Hello! It's been a busy week!

I've been at the London Games Festival Fringe Playtime Lab (try saying that five times fast) in deepest darkest Soho. The first few days saw ideas aplenty as we came up with game concepts for buses, big screens, the Olympics, fairytales and more besides, and then I spent the last few days working with some ace people on a kind of resistance/anti-totalitarian game that takes (in my mind, anyway) stylistic cues from V for Vendetta and Children of Men.



(Playtimers, including me looking grumpy. Photo from Frank Boyd.)

It's been a funny week, because it's usually the case that you sit about thinking "man, I just need to have a really good idea." The outcome of this week for me has been to show that ideas are, in fact, dime-a-dozen... and inspired me to get on and actually make stuff. Anyway, I met lots of lovely people and I look forward to seeing them all again soon at a reunion in, err, two weeks time.

I'm also proud to be working with some fantastic minds on a Let's Change The Game pitch who got in touch after my call for help. We're assessing the various mechanics that influence the game and batting lots of ideas back and forth, and I'm excited to see what the judges make of it. (Although, other people are still welcome to get involved! Artists and illustrators especially, right now.)

Then it was off to the Gamer Geeks Quiz, surely the hardest yet most erudite quiz on gaming there has ever been, challenging players' knowledge on everything from typography to voice acting and the C64 to the Wii. Here are the esteemed organisers taking charge:



(thanks to the most gracious Thayer Driver for the photo!)

Fear their wrath! I know I do.

Hurtling onwards, I'm at Gamecity in Nottingham tomorrow (as in Saturday 27th of October) pretending to be Dan Hon and talking about alternate reality games at the thing he was meant to be speaking at, but isn't speaking at, because (long story short) Royal Mail are fuckwits. But it does mean I'm speaking at 4pm, Saturday, at the Broadway Cinema. I'll also be around Nottingham for some of the day (afterwards, mostly) exploring some of the other stuff going on, so if you wanna come make friends then get in touch by twitter or text - deets here.

→ **Task statement**:
Using the blog post about a busy week of games events, answer these short questions:
1. In what area did the Playtime Lab take place?
2. Who is thanked for the photo from the Gamer Geeks Quiz?
3. At what time and at which venue is the writer speaking on Saturday?

→ **Dataset content**:
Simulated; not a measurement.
{"formula": "ZnGa2Se4", "space_group": "I-4", "property": "point defect", "of": {"defect": "Ga on Zn's site"}, "method": {"name": "HSE06 supercell at one k-point, with the atoms held where r²SCAN left them after a search in PBEsol, and corrected for its size", "program": "VASP 6.6.1, with our DFT code for the band gap and the permittivities, and pydefect 0.10.1 for the correction", "known_error": "This sort of defect wasn't checked systematically, but donors' levels deeper than 0.1 eV were 0.3 eV from measured ones on average, and anion vacancies' 0.5 eV."}, "notes": ["Charges from +1 to −1 were calculated, in a supercell of 56 atoms whose images lie 11.1 Å apart. There, at one mean-value k-point, away from Γ, VASP relaxed eleven defect structures with PBEsol, and then, with r²SCAN, the best at each charge that the defect held. A relaxation stops, often at its first step in the second functional, once it is predicted to gain under 4 meV more in the first or 8 meV in the second, and that gain is counted. One that runs out of steps may have up to 50 meV left. The size correction (after Kumagai and Oba) uses a static permittivity of 9.6 to 10.1 by axis.", "Only the nearest neighbours are listed, so longer bonds may be left out.", "The remaining notes are on the crystal's structure and ground state.", "The gap in r²SCAN is typically 20 to 30% too narrow, by our tests."], "caution": "Some of these results are doubtful; see the notes after them.", "values": {"host_band_gap_eV": 2.52, "stable_charges": [1, 0], "transition_levels": [{"charges": "+1/0", "above_valence_band_eV": 2.49, "below_conduction_band_eV": 0.03, "kind": "shallow donor"}]}, "structure": {"cell": {"a": 5.569, "c": 10.929}, "sites": [["Zn", "2a", 0, 0, 0], ["Ga", "2b", 0, 0, 0.5], ["Ga", "2c", 0, 0.5, 0.25], ["Se", "8g", 0.2362, 0.257, 0.6322]], "relaxed_in": "r²SCAN", "starting_structure": "a calculated one from the Materials Project"}, "ground_state": {"method": "r²SCAN", "program": "our DFT code", "energy_above_hull_meV_per_atom": 0, "magnetic_order": "none"}, "notes_on_the_results": {"notes": ["VASP then ran HSE06 on three of the defect's structures and on the perfect cell, with the atoms held. Those are the states that were stable in r²SCAN or might become so, and the hybrid hasn't tested any other charge. The valence-band top is the perfect cell's highest level, moved by r²SCAN's step from its k-point to the true top, and the gap of 2.5 eV is HSE06's by our DFT code.", "As the Fermi level rises through the gap, the defect's charge goes from +1 to 0. (+1/0) is shallow: no deeper state of its electron was found, and a hydrogen-like model with a calculated band mass of 0.18 free-electron masses binds it by roughly 0.026 eV. No negative state was found to be stable in the gap (though −1 misses by only 0.01 eV).", "Counting from the valence-band top, the study from r²SCAN's energies, in the same gap, has (+1/0) at 2.40 eV; (0/−1) at 2.43 eV.", "At a charge of +1, it has 4 Se at 2.46 Å, where Zn had 4 Se at 2.47 Å.", "A shallow level's depth isn't the hybrid's own, since the model takes its mass and permittivity from the study in r²SCAN. HSE06 often makes so wide a gap too narrow, by a few tenths of an eV or, in the widest, by over 2 eV, so levels may lie further from one edge or both than is given, and one just inside the true gap may be missed."]}, "run_times": {"this_property": ["Our DFT code, r²SCAN single point (7 atoms, 4×4×4 k-mesh): 7 s on 4 vCPUs (AMD EPYC).", "Our DFT code, HSE06 single point with band energies (7 atoms, 4×4×4 k-mesh, bands at 2 k-points): 37 s on 16 vCPUs (AMD EPYC).", "Our DFT code, r²SCAN single point with band energies (7 atoms, 128 k-points, bands at 4 k-points): 13 s on 4 vCPUs (AMD EPYC).", "Our DFT code, r²SCAN DFPT Γ-point phonons, permittivity and Born charges with their ground state (7 atoms, 5×5×5 k-mesh, further k-points of its own for the field's response): 41 s on 16 vCPUs (AMD EPYC).", "pydefect, finite-size charge corrections, 12 runs: 2 to 3 s each on 4 vCPUs (AMD EPYC), summing to 28 s.", "Its runs, timed or not, include those on the perfect crystal, and the semilocal search for the defect's structures."]}}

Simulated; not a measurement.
{"material": "amorphous Si₅₉C₃₀H₁₁ at 2.535 g/cm³", "nominal_atomic_percent": {"C": 30.0, "H": 11.0, "Si": 59.0}, "how_its_cells_were_made": "Learned potentials (NEPs) cooled 6 melts of about 109 atoms (starting temperature 3100 to 3700 K) at 7.1 to 120 K/ps, at the stated density. Of several coolings of each, the amorphous one of lowest energy was annealed by the learned potential PET-MAD. The amorphous ones were 3 from NEP89 and 3 from the NEP fitted to PBEsol. VASP, in r²SCAN+rVV10 without spin, then relaxed each glass's atoms at 0 K. Springs hindered gas molecules from forming while it was hot. The density is an input. So fast a quench leaves far more dangling bonds than a real film has, and the composition may really crystallise or unmix.", "cell": "Number 2 of 6. One cell's values scatter about the glass's.", "atoms_in_the_cell": {"C": 33, "H": 12, "Si": 65}, "structure": {"method": "A learned potential's quench, last relaxed in r²SCAN+rVV10 by our DFT code.", "cubic_cell_side_angstrom": 11.353, "positions_angstrom": {"C": [[8.05, 8.98, 9.5], [11.3, 11.22, 5.85], [7.66, 9.39, 10.95], [1.79, 2.14, 5.09], [2.35, 9.26, 5.81], [11.03, 8.76, 4.11], [1.49, 8.12, 1.6], [8.83, 10.82, 4.02], [4.14, 0.5, 5.38], [1.32, 4.2, 7.62], [7.84, 1.15, 9.56], [8.64, 2.31, 5.48], [4.59, 9.46, 3.89], [11.16, 4.38, 4.87], [10.9, 10.63, 1.47], [10.5, 6.12, 2.47], [1.73, 10.94, 3.41], [8.31, 0.61, 8.19], [6.62, 3.95, 8.0], [10.3, 10.63, 9.65], [5.44, 9.35, 5.21], [9.56, 4.71, 7.32], [9.33, 9.19, 6.78], [4.63, 8.17, 3.08], [10.71, 2.49, 9.49], [9.04, 6.7, 5.06], [7.29, 6.88, 7.51], [6.82, 4.68, 5.45], [6.76, 8.61, 4.88], [10.05, 8.0, 11.35], [8.21, 8.05, 2.53], [10.72, 1.65, 3.32], [0.38, 6.95, 6.63]], "H": [[9.16, 1.18, 7.8], [10.77, 0.59, 6.49], [5.91, 11.04, 7.34], [8.18, 10.29, 11.31], [0.99, 9.73, 10.86], [7.53, 0.75, 7.46], [6.82, 1.53, 9.45], [7.79, 0.38, 10.33], [5.85, 3.16, 7.99], [6.59, 9.62, 11.02], [1.8, 7.0, 4.25], [8.69, 0.81, 1.6]], "Si": [[10.37, 5.72, 5.95], [0.65, 9.56, 2.66], [9.05, 4.75, 2.61], [6.36, 1.15, 2.7], [8.04, 7.92, 6.13], [3.32, 7.35, 2.08], [0.61, 0.69, 0.64], [0.66, 0.83, 4.44], [4.1, 11.09, 9.39], [8.94, 10.22, 8.42], [5.59, 10.3, 2.45], [6.41, 2.56, 0.84], [3.74, 4.47, 0.76], [11.2, 2.8, 1.89], [3.1, 10.41, 4.53], [7.66, 5.7, 4.21], [6.61, 6.4, 10.88], [4.7, 1.8, 4.08], [10.95, 4.03, 8.45], [2.05, 0.42, 8.41], [5.42, 3.91, 4.5], [6.37, 7.4, 3.41], [3.95, 6.34, 6.6], [2.71, 3.04, 8.19], [1.13, 10.18, 6.94], [7.38, 4.42, 9.67], [11.15, 5.14, 10.73], [1.09, 7.95, 5.16], [4.07, 8.63, 6.43], [10.53, 9.79, 11.21], [8.23, 7.93, 0.68], [2.22, 8.91, 0.04], [7.61, 9.54, 3.43], [8.0, 3.66, 6.57], [5.79, 11.11, 5.85], [4.27, 6.57, 0.01], [5.68, 4.43, 2.09], [3.93, 10.64, 0.75], [7.71, 0.9, 4.7], [4.68, 1.3, 10.99], [2.44, 0.64, 2.01], [0.6, 3.02, 10.91], [2.57, 4.93, 2.74], [0.02, 0.72, 9.65], [2.95, 2.82, 10.55], [1.37, 3.85, 5.7], [3.38, 4.95, 4.92], [2.84, 7.43, 9.64], [9.75, 7.46, 3.52], [6.65, 7.85, 8.97], [6.13, 5.49, 7.0], [1.82, 6.1, 7.65], [2.68, 2.58, 3.36], [8.67, 5.92, 8.48], [2.99, 1.53, 6.38], [9.65, 7.75, 9.51], [8.85, 2.63, 10.14], [10.05, 10.01, 5.21], [0.31, 4.85, 3.11], [9.47, 3.74, 0.64], [9.7, 0.28, 2.56], [9.85, 3.05, 4.32], [10.92, 8.42, 7.61], [11.31, 6.93, 0.96], [4.5, 8.88, 8.7]]}}, "density": {"method": "It's an input.", "g_per_cm3": 2.53}, "pressure": {"method": "The static pressure at that density, in r²SCAN+rVV10 by our DFT code.", "known_error": "It was within 1.5 GPa of VASP's in 19 films. It depends on the quench, and isn't a prediction of a deposited film's stress.", "gpa": -1.4}, "thermal_conductivity": {"method": "Calculated by the harmonic theory of Allen and Feldman, in r²SCAN+rVV10 without spin, by our plane-wave PAW DFT code. That relaxed the cell's atoms again at its volume, to 0.003 eV/Å, and found its force constants by perturbation theory, at 500 eV and the k-point (¼, ¼, ¼). They were interpolated to 4×4×4 wavevectors. The long-ranged forces of the Born charges are left out in this cell, where the filled and empty levels at that k-point, which may be a defect's, lie within 0.5 eV, and the levels there are smeared by 0.05 eV. A mode's diffusivity sums its couplings to the others by the heat flux, and we gave that sum's delta function a Gaussian's standard deviation of 1.4 meV, which is four spacings of the lower half of the modes. The modes have Bose–Einstein statistics, and the structure is frozen at every temperature. Anharmonicity, the long free paths of sound waves, any electrons' heat and a film's interfaces are left out.", "known_error": "It failed its check, and can read far too low. For 17 films of silicon nitride, silicon and carbon at room temperature, it gave a median 0.7 of the measured value, and 0.4 to 1.0 for eight in ten. It told them apart no better than one constant does. Hydrogenated silicon came out at a third of the measured value, and a bulk diamond-like carbon at under a tenth. Three carbon films read 0.8 to 1.5 at room temperature, and 0.4 to 0.9 at 100 K.", "cautions": ["Some of these results are doubtful; see the notes after them."], "at_300_k_w_per_m_k": 0.807, "along_x_y_and_z_at_300_k_w_per_m_k": [0.788, 0.861, 0.773], "by_temperature_w_per_m_k": {"100 K": 0.386, "150 K": 0.567, "200 K": 0.683, "250 K": 0.758, "300 K": 0.807, "400 K": 0.865, "500 K": 0.896, "600 K": 0.914}, "notes_on_the_results": {"cautions": ["In this cell, halving or doubling the Gaussian changes the value at 100 K by 14%."]}}, "run_times": ["r²SCAN+rVV10 relaxation, perturbation theory and Allen–Feldman sums in our DFT code (110 atoms): 681 s on 16 vCPUs (AMD EPYC)."]}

→ **Written reply**:
1. Soho
2. Thayer Driver
3. 4pm, at the Broadway Cinema